Why do you say “In other words” when your words don’t mean anything like mine? It would be more accurate if you said “OK, if you don’t like that reason, there is this totally different reason why stop and frisk is OK”.

Until Terry v. Ohio is overturned by SCOTUS, Stop & Frisk is Constitutional. That is all there is to it.


#20

Yes. There are statistics. Let’s look at them closely. They show that non-lethal negative outcomes (putting hands on civilians, which includes slapping or grabbing, or pushing individuals into a wall or onto the ground) are statistically more likely to happen to blacks in the event of a stop & frisk. But the likelihood of being shot by the police is actually less for blacks than for whites. One way of understanding this difference is assuming that police are being extra cautious toward blacks when it comes to lethal force. But that is not the only possible explanation. Another is that whites are not stopped very often unless there really is a probable cause for stopping them. Therefore of the whites that are stopped, the truly bad guys are going to be higher percentage of the total, and therefore be more likely to be shot. I don’t have any statistics to say which of those two explanations is most likely. But we at least know that when it comes to non-lethal bad outcomes, being black lowers your chance for a poorer outcome. Do you need more stats than this, or can I stop here?

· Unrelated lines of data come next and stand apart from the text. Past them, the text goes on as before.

Calculated properties

With r2SCAN, we obtain for Mn5Ga2Al (space group I4/mmm) a K0 of 72 GPa.

With HSE06, we obtain for Y2GaVO6 (space group P21/c) a calculated VBM–CBM gap of 2.93 eV.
DFT results

1. V15P64S [C2]: r2SCAN ΔH_f -0.38 eV atom⁻¹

First-principles data

With r²SCAN on HSE06 geometries, we obtain for substitutional tellurium (Te_{Si}) in diamond cubic silicon [Fd-3m] (charge +1, spin 1/2, about Td symmetry, nucleus: Si with 4 Si at 2.35 to 2.36 Å, 3.87 Å from the atom with the most spin, mean of 12 alike) (remark: probably depends on the cell's size; sensitive to the k-mesh; the isotropic part lacks core polarization) an isotropic ²⁹Si hyperfine coupling a of -2.53 MHz and an axial ²⁹Si hyperfine coupling b (A∥ = a + 2b) of -0.68 MHz.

First-principles data

Crystal  Space group  System  Theory  Remark  Result
Ho2TaNbC4  Imma, No. 74  -  r²SCAN  4f moments left out  magnetic moment per atom 0.00 μB/atom
TlInTe  P-3m1  wavelength: 633, thickness: 10  r2SCAN+rVV10  -  lowest plasma energy Ep over electric-field directions 3.21 eV; reflectance R at λ = 633 nm 55 %; localized surface plasmon resonance quality factor −ε1/ε2 at 633 nm 0.00; color coordinate L* 82; a* value -5; b* (yellowness/blueness) -2
Li3Ba4Ge3As2  Pmm2, No. 25  -  r2SCAN, from the Fermi surface  -  ⟨ħω_p⟩ 1.56 eV
LiInBr4  I-4  -  r2SCAN+rVV10  -  static εr 5.0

Until Terry v. Ohio is overturned by SCOTUS, Stop & Frisk is Constitutional. That is all there is to it.

As you said before, and I agree, some implementations of Stop & Frisk are still constitutional, even though the way it was implemented in New York was not. But the basis of that unconstitutionality was the 14th amendment, and the 2013 ruling saying so was consistent with Terry v. Ohio. So the SCOTUS does not need to overturn Terry v. Ohio for these implementations of Stop & Frisk to be found unconstitutional.